Even the first fund company, MFS, and other highly respected players like Putnam, have not avoided troubling practices like market timing.

But it might be helpful to look at the scandal not just by the rules that have been broken – namely market timing and late trading – but, rather, by taking a hard look at the powerful people who betrayed middle-class investors in favor of satisfying larger and wealthier clients, like hedge funds.

"I was outraged," Charles R. Schwab said to The New York Times. "I just couldn't quite believe that a fund company would be in cahoots with hedge funds to allow them to use portfolio information to game their funds."

Instead of changing the on-the-books rules and regulations of the industry, some experts said the only way to fix the industry is to re-inject it with proper morals.
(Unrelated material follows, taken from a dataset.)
First-principles data

Ge (P43212) was studied in LDA, where its elastic Debye temperature equals 357.3 K. When Ge (diamond, Fd-3m) is measured, the Debye temperature is 378 K (0 K). rock-salt AlP (Fm-3m) was studied in GGA-PBEsol, where its density equals 3.015 g/cm³, its mean distance to the nearest neighbour equals 2.518 Å, its lattice constant a equals 5.036 Å and its shortest distance from Al to another atom equals 2.518 Å. In the lab, AlP (cubic, F-43m) shows a density of 2.4 g/cm³ (300 K). WNbC (P3m1) was studied in PET-OMat-S (machine-learned potential), where its lowest optical phonon at the zone centre (negative if imaginary) equals 144.1 cm⁻¹. LiAgF₂ (R-3m, rhombohedral) was studied in LAK (remark: doubtful: it includes the strain energy of another functional's geometry), where its energy of formation equals -2.31 eV/atom. Within GW (G0W0@PBE), InBN₂ (P3m1, trigonal) is found to have a calculated band gap of 1.47 eV. Within GGA-PBEsol, antifluorite Mg2Sn (Fm-3m) is found to have a density of 3.629 g/cm³, a mean distance to the nearest neighbour of 2.919 Å, a lattice constant a of 6.741 Å and a mean distance from the Sn site to its 8 nearest neighbours of 2.919 Å. Experiment gives Mg2Sn (Fm-3m) a density of 3.53 g/cm³ (298 K) and a = 6.784 Å (antifluorite). Within HSE, In₆AsSb₅ (P3m1, trigonal) is found to have a calculated band gap of 0.00 eV. Within GGA-PBE, GeZrO₄ (P-4m2, tetragonal) is found to have a density of 5.719 g/cm³, a mean distance to the nearest neighbour of 1.963 Å, a lattice constant a of 3.468 Å, a lattice constant c of 5.502 Å and a mean distance from the Ge site to its 4 nearest neighbours of 1.933 Å. Within MACE-MPA-0+D3(BJ) (machine-learned potential), WMoS₃Se (P3m1, trigonal) (+1% biaxial strain in the (0001) plane) is found to have a volume of 18.7 Å³/atom. β-NiAs₂ was studied in PET-OMat-S (machine-learned potential), where its volume equals 16.6 Å³/atom. Experiment gives it a volume of 16.29 Å³/atom (diffraction). Within MACE-MPA-0 (machine-learned potential), GeO₂ (P4₂/nmc, tetragonal) (remark: doubtful: it includes the strain energy of another functional's geometry) is found to have an energy of formation of -1.63 eV/atom. Measurements on GeO2 (hexagonal, P3121) find a formation enthalpy of -551 kJ/mol (298 K). SrNbSbS₆ (P312, trigonal) (-3% uniaxial strain along [0001]) was studied in MACE-MPA-0 (machine-learned potential), where its energy relative to the unstrained cell equals 2.233 meV/atom and its uniaxial stress, positive in tension equals -0.918 GPa. Within GGA-PBE, Co₃NiFe₄ (Im-3m, cubic) is found to have a volume of 11.5 Å³/atom. Hf₂ZrO₆ (P-3m1, trigonal) (at 5 GPa) was studied in r²SCAN, where its change in volume equals -1.761 %. PbCdSSe (P6₃mc, hexagonal) (-0.75% uniaxial strain along [0001]) was studied in GGA-PBE (remark: doubtful), where its mean electronic relative permittivity equals 8.340 and its long-wavelength refractive index (mean over directions) equals 2.888. LaTaO₄ (P2/c, monoclinic) (+1% uniaxial strain along [001]) was studied in PET-OMat-S (machine-learned potential) (remark: without LO-TO splitting), where its top optical phonon equals 766 cm-1. Measurements on unstrained LaTaO4 (P21/c) find a highest zone-centre phonon of 832 cm⁻¹ (polycrystal, 97.5% dense, infrared reflectivity fit). Hf3ZrO8 (P-4m2) (+1.5% uniaxial strain along [100], other dimensions held) was studied in PET-OMat-S+D3(BJ) (machine-learned potential), where its energy relative to the unstrained cell equals 2.855 meV/atom and its uniaxial stress, positive in tension equals 5.437 GPa. Li₂TaNbO₆ (R-3, rhombohedral) (at 5 GPa) was studied in GGA-PBE, where its volume equals 10.5 Å³/atom. Within MACE-MPA-0 (machine-learned potential), NbTi₃Si₂Ge₂ (Pmmm, orthorhombic) is found to have an energy of formation of -0.44 eV/atom. Within MACE-MPA-0 (machine-learned potential), BaCaMg₂O₄ (P4/mmm, tetragonal) (remark: without LO-TO splitting) is found to have a top optical phonon of 523 cm-1. Within GGA-PBEsol, Mn2AuIn (P4/mmm) is found to have an energy of formation of 0.12 eV/atom. MgZnO₂ (P3m1, trigonal) was studied in PBE0@PBE, where its calculated band gap equals 4.46 eV. When Mg0.5Zn0.5O (alloy) is measured, the band gap is 4.5 eV (film). Within GGA-PBEsol, Ta₂O₅ (Pbam, orthorhombic) (+2.25% shear strain between [010] and [100]) is found to have a mean electron mass of 0.69 m_e. Within LDA, CoNi₃Ge₂Si₂ (Pm, monoclinic) (+1.6% biaxial strain in the (010) plane, other dimensions held) is found to have a density of states within about 0.2 eV of the Fermi level of 0.325 states/eV per atom. CuGaO₂ (P3m1, trigonal) was studied in SevenNet-l3i5 (machine-learned potential), where its shear modulus (Hill average) equals 21.74 GPa, its Young's modulus (Hill average) equals 61.32 GPa, its elastic constant C11 equals 140.1 GPa, its elastic constant C12 equals 91.05 GPa, its elastic constant C13 equals 98.22 GPa and its elastic constant C33 equals 185.5 GPa. Within GGA-PBEsol, KSc3VP4 (P-43m) is found to have a volume of 26.5 Å³/atom. Within MACE-MPA-0 (machine-learned potential), CuCdO₂ (P3m1, trigonal) is found to have a lowest optical phonon at the zone centre (negative if imaginary) of 48.10 cm⁻¹. La₂CuSi (P4/mmm, tetragonal) was studied in GGA-PBE, where its energy of formation equals -0.34 eV/atom. Within optB86b-vdW, Cd₂HgCl₆ (Immm, orthorhombic) is found to have a calculated smallest direct gap of 1.777 eV. La2Ti2O7 (Cmc21) (-2.25% biaxial strain in the (001) plane) was studied in GGA-PBE, where its calculated smallest direct gap equals 3.306 eV. Measurements on unstrained La2Ti2O7 (layered perovskite, P21) find a band gap of 4.05 eV (powder, UV-Vis diffuse reflectance). Ge₄N₄OS (Cm, monoclinic) was studied in PBE+D3, where its mean electron mass equals 0.30 m_e. Within GGA-PBE, KScAlTaO₆ (P4mm, tetragonal) is found to have an energy of formation of -2.76 eV/atom.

Former Investment Company Institute President David Silver told The Times: "When you’re managing money for your mother, you don’t go around looking for opinions from lawyers on legal ways to skim. That’s what it means to be fiduciary."

But this March, when the 80 th anniversary of the first mutual fund rolls up, all the talk will be of alternative definitions of fiduciary and the ways some in the industry ruined the party.